Use the text on the Space Shuttle's design to answer these questions.
(a) How large was the minimum crew considered in the initial Phase A studies?
(b) On what date did NASA announce its choice of North American?
(c) Which rockets was SLC-6 reconfigured to handle?

● **Extract**
---+---
When did NASA begin studies of Space Shuttle designs before the Apollo 11 Moon landing?

NASA began studies of Space Shuttle designs as early as October 1968. These initial Phase A studies focused on supporting a future space station and ferrying a minimum crew of four with about 50,000 pounds of cargo.

Which company won the contract to build the Space Shuttle orbiter in July 1972?

North American Rockwell won the contract to build the Space Shuttle orbiter. NASA announced its choice of North American on the 26th of July 1972 after evaluating proposals from Lockheed Aircraft, McDonnell Douglas, Grumman, and North American Rockwell.

Why was the fully reusable design abandoned for the Space Shuttle program?

The fully reusable design was abandoned due to high price, technical complexity, and development risk. Further studies showed that a huge booster was needed to lift an orbiter with the desired payload capability, which meant the overall vehicle cost would be very high.

What role did the United States Air Force play in the Space Shuttle design process?

The Defense Department gained primary control over the design process because NASA needed outside support. The military insisted on retaining a 50-foot wide payload bay and required higher energies for polar orbit launches from Vandenberg AFB.

When was work on the Space Launch Complex Six facility discontinued?

Work on SLC-6 was eventually discontinued following the loss of Space Shuttle Challenger on the 28th of January 1986. No shuttle launches from that location ever took place before it was reconfigured to handle Boeing Delta IV rockets.
---+---
● **Data shown**
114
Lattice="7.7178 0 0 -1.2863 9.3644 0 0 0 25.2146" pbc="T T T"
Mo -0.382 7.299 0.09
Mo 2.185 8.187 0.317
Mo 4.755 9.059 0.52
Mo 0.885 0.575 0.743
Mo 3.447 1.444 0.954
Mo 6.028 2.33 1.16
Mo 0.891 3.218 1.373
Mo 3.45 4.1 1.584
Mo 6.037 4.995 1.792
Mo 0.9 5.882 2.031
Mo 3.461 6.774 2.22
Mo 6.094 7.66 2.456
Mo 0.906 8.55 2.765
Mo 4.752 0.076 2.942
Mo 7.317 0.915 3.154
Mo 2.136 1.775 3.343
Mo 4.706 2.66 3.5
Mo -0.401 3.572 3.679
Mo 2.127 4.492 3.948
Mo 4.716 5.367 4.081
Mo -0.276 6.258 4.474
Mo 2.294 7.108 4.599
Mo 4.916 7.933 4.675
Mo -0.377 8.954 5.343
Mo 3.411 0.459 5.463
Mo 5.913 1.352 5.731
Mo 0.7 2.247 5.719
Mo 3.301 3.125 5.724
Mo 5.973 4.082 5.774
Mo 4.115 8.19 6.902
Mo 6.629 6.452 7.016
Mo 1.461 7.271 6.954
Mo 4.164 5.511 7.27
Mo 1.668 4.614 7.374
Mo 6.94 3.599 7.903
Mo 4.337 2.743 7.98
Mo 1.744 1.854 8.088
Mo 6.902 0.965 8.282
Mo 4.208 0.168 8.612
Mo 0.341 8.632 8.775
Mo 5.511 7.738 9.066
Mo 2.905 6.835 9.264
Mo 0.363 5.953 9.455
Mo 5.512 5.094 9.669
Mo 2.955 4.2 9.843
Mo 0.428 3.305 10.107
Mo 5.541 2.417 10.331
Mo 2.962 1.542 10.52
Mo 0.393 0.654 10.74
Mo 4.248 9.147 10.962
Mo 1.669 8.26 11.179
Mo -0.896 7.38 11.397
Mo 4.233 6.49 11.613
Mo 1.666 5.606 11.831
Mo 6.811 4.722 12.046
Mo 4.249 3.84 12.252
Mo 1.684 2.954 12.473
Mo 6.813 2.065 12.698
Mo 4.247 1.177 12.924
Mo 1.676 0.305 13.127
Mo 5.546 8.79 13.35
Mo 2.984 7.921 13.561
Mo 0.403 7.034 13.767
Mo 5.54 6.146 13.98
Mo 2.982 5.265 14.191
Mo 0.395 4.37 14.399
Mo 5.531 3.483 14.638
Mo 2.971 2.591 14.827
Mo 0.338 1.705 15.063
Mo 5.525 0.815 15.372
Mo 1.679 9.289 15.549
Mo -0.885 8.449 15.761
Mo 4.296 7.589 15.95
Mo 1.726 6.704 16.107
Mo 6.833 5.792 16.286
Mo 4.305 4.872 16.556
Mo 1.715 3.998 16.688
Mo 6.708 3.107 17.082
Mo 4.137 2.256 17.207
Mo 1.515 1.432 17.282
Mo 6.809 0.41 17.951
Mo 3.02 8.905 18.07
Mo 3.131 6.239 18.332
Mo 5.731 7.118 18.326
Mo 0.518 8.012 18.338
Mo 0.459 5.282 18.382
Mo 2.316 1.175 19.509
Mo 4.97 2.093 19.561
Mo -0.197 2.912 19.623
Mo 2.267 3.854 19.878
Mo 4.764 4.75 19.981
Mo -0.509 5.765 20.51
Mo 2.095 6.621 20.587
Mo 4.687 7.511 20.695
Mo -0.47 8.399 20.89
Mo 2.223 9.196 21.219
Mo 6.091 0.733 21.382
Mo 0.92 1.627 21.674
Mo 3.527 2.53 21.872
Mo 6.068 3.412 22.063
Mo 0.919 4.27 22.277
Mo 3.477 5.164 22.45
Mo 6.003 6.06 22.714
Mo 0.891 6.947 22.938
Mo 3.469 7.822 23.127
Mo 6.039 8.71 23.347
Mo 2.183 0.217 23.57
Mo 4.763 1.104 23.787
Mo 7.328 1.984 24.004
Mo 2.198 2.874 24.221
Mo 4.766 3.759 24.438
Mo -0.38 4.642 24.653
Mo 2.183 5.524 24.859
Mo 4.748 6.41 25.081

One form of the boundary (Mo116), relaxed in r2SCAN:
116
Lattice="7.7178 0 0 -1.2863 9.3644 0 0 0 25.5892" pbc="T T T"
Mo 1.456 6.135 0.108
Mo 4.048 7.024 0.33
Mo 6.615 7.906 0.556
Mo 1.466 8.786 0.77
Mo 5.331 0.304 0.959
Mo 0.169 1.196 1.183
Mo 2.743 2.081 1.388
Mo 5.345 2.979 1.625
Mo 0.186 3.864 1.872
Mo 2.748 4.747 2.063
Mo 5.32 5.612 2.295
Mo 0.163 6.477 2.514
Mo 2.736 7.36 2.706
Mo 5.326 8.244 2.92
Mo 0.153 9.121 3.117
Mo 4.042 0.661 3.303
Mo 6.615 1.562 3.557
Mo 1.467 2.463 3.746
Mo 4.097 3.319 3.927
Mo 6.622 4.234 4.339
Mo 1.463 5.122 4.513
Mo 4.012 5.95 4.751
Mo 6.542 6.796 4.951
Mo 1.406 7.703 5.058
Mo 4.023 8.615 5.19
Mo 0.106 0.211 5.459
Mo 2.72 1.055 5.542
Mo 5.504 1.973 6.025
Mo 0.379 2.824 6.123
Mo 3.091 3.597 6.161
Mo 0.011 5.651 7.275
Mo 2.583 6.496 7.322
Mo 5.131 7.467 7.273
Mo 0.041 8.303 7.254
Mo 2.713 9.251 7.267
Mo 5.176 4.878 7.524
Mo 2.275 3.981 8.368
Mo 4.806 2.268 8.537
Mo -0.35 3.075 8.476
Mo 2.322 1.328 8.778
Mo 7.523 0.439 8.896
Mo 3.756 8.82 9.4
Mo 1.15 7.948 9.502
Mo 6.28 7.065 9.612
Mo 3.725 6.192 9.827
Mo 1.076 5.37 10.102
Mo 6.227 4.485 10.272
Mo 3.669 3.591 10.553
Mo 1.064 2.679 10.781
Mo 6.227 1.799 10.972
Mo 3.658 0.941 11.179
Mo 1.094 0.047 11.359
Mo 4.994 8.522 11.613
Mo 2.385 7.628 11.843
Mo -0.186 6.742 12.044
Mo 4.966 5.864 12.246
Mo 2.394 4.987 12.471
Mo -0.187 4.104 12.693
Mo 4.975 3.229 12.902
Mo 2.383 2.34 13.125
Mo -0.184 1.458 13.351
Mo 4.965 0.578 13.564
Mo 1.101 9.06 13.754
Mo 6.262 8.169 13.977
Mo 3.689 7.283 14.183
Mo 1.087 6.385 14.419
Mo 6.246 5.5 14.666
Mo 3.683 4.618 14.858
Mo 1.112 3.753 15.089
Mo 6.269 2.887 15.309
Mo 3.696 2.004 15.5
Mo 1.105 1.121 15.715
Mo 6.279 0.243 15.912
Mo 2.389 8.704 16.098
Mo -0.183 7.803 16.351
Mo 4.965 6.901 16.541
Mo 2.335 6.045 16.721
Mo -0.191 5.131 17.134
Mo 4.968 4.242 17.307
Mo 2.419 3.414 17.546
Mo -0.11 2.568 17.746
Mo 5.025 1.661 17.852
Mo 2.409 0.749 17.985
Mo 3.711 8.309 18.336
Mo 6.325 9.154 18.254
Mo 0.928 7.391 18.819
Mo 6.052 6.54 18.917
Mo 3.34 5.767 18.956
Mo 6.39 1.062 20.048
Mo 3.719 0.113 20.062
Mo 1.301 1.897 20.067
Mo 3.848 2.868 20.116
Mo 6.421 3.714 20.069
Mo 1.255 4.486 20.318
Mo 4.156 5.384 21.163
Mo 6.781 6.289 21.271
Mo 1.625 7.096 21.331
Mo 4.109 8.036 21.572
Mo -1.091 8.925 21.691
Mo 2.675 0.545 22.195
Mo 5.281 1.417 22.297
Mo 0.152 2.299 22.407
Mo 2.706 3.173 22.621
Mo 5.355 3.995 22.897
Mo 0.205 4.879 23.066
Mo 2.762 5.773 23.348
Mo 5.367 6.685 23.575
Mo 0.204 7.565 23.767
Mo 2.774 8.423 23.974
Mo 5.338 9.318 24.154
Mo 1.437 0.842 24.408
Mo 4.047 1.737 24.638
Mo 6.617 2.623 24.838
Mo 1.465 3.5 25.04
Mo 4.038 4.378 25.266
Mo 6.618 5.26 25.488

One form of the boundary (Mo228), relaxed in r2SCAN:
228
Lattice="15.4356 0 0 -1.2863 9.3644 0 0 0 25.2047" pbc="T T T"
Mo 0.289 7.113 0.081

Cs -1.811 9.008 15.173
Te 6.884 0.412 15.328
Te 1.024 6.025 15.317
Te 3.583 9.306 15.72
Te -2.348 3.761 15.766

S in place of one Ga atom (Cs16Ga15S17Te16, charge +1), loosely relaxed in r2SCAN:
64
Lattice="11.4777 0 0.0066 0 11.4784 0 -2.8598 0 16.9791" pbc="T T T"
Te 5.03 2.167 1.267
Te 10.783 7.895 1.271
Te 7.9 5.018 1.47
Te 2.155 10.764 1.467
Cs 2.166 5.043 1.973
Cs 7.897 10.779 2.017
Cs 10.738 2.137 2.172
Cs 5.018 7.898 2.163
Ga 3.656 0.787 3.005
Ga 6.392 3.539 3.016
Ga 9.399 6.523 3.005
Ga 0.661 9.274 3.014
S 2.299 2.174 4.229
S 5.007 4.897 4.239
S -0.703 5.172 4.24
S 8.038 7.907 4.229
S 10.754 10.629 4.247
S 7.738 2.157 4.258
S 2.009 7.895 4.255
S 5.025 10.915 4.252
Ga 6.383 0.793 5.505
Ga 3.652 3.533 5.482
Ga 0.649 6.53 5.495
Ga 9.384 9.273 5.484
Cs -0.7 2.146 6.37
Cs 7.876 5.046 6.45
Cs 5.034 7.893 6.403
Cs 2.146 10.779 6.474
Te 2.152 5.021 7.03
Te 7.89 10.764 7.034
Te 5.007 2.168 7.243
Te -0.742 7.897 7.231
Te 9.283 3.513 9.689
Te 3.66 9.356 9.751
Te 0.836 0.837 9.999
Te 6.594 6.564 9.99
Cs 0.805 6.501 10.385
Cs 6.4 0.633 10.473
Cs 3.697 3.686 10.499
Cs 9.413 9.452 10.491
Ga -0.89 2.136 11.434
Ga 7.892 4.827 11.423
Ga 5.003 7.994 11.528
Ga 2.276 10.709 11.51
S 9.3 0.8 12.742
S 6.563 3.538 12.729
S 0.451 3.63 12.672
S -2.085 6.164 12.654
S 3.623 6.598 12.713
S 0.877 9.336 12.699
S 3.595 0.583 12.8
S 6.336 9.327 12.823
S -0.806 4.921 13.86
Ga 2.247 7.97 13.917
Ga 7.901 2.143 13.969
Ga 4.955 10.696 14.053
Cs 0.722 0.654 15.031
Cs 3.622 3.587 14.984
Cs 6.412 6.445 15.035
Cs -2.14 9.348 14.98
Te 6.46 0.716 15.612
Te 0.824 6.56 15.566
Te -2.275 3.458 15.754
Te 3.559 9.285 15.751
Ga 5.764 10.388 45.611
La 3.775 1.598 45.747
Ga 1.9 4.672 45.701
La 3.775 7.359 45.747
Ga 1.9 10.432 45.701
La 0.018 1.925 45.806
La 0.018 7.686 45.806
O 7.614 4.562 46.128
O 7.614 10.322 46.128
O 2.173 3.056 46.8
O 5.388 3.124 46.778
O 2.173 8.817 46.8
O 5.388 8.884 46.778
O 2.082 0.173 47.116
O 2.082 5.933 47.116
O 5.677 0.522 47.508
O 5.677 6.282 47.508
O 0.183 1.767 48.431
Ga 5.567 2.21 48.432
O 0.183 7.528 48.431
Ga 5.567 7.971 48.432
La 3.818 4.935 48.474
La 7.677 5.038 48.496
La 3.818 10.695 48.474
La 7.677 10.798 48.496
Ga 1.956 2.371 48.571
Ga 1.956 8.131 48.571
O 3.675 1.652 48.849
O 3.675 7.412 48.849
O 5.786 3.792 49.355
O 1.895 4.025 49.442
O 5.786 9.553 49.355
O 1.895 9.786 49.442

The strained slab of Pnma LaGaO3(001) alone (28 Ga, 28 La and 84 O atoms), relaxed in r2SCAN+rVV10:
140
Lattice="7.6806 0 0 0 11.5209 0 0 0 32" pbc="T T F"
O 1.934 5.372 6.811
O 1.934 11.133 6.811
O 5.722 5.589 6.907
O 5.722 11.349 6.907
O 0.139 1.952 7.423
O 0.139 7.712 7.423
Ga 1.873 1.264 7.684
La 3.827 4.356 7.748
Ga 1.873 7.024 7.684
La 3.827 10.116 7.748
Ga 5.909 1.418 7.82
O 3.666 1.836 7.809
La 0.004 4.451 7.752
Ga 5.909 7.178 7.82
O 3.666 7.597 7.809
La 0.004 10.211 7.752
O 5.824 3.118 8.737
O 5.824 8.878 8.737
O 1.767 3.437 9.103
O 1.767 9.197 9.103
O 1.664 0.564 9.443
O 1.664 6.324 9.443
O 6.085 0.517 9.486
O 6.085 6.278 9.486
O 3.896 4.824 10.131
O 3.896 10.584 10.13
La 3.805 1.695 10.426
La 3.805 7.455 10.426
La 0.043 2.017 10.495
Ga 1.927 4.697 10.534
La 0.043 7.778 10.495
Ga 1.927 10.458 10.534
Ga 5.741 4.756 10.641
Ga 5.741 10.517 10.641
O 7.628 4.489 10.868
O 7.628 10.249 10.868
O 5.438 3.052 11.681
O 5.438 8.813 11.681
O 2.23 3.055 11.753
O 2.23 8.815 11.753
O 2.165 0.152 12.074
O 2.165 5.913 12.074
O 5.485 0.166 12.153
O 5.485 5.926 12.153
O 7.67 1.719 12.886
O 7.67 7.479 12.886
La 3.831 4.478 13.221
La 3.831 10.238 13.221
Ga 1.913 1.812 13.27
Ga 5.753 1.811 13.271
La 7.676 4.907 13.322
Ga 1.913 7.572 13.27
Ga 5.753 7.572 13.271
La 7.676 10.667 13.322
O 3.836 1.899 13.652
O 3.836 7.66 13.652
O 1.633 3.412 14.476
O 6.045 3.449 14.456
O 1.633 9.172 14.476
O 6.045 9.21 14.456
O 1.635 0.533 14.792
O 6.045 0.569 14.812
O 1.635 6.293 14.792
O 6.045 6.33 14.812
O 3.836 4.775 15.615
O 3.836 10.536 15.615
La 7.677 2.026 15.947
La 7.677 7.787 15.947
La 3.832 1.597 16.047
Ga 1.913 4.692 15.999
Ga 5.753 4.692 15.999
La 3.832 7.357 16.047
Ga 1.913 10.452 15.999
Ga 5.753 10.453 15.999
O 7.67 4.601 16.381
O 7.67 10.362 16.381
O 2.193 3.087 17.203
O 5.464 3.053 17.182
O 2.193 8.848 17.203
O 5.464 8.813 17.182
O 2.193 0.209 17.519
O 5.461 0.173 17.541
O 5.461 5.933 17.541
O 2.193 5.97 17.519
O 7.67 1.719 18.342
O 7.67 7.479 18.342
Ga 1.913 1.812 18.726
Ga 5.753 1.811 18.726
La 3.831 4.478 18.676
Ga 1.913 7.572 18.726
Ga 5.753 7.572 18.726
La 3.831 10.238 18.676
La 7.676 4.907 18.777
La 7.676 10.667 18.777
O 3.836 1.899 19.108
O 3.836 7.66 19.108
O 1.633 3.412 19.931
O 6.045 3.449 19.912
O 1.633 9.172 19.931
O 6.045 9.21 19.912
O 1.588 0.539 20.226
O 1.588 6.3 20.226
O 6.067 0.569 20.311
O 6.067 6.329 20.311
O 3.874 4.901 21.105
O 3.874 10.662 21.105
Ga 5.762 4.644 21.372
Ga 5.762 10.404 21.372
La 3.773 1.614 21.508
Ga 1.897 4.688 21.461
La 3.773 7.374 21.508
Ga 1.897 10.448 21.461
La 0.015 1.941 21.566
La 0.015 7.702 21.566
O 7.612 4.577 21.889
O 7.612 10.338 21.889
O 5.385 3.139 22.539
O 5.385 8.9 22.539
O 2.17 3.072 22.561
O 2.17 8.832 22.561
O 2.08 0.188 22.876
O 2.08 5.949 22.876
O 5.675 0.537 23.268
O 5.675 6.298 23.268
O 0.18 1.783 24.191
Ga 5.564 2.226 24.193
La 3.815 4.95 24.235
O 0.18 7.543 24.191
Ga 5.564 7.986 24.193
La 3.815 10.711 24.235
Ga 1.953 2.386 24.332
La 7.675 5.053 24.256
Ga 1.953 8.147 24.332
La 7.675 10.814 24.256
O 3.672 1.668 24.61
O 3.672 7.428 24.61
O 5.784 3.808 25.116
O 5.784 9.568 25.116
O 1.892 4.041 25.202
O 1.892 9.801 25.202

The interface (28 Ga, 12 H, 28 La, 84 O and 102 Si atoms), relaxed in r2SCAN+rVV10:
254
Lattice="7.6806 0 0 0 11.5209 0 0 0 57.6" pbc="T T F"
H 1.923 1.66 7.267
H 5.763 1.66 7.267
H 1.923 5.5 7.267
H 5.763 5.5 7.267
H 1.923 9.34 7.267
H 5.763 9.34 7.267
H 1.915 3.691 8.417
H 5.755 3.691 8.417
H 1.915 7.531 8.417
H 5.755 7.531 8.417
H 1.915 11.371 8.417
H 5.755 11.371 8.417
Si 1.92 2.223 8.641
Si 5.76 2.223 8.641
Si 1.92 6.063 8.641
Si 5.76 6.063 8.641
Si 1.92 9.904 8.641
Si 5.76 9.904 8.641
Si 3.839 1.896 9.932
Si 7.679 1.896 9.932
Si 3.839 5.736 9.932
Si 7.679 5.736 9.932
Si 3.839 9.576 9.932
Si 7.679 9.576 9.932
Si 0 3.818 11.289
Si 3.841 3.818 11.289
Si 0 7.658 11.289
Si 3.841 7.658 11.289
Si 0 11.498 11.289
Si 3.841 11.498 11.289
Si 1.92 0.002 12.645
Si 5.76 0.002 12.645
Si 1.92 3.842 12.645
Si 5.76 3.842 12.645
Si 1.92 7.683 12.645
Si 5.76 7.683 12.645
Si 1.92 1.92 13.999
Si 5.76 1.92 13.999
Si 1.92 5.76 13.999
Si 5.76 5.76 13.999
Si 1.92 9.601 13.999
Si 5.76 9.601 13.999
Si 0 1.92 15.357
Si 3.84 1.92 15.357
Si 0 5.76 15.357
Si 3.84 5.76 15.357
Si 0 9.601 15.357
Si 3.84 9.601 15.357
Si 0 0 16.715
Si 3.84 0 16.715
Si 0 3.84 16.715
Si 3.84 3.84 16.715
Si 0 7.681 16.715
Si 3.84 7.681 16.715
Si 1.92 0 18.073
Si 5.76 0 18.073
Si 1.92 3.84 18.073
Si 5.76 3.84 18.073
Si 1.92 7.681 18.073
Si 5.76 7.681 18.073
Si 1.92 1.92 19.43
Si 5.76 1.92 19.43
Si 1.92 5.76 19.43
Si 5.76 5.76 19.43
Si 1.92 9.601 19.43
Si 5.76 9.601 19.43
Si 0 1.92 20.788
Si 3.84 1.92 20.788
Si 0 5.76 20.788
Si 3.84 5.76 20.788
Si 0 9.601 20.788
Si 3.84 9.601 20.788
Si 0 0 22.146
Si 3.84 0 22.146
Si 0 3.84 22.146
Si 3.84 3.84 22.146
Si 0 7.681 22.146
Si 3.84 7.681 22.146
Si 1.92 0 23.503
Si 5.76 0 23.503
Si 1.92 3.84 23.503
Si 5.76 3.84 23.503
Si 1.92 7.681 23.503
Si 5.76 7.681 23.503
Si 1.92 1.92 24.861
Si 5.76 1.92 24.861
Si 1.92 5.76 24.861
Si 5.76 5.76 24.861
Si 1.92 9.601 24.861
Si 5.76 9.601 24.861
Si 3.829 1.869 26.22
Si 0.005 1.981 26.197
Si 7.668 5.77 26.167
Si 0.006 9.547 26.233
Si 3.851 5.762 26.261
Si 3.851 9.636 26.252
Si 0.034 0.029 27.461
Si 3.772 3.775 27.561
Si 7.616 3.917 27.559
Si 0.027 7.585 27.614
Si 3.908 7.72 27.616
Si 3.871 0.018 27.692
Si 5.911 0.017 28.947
---+---
● **Problem solution**
(a) The minimum crew was four.
(b) NASA announced its choice on the 26th of July 1972.
(c) SLC-6 was reconfigured to handle Boeing Delta IV rockets.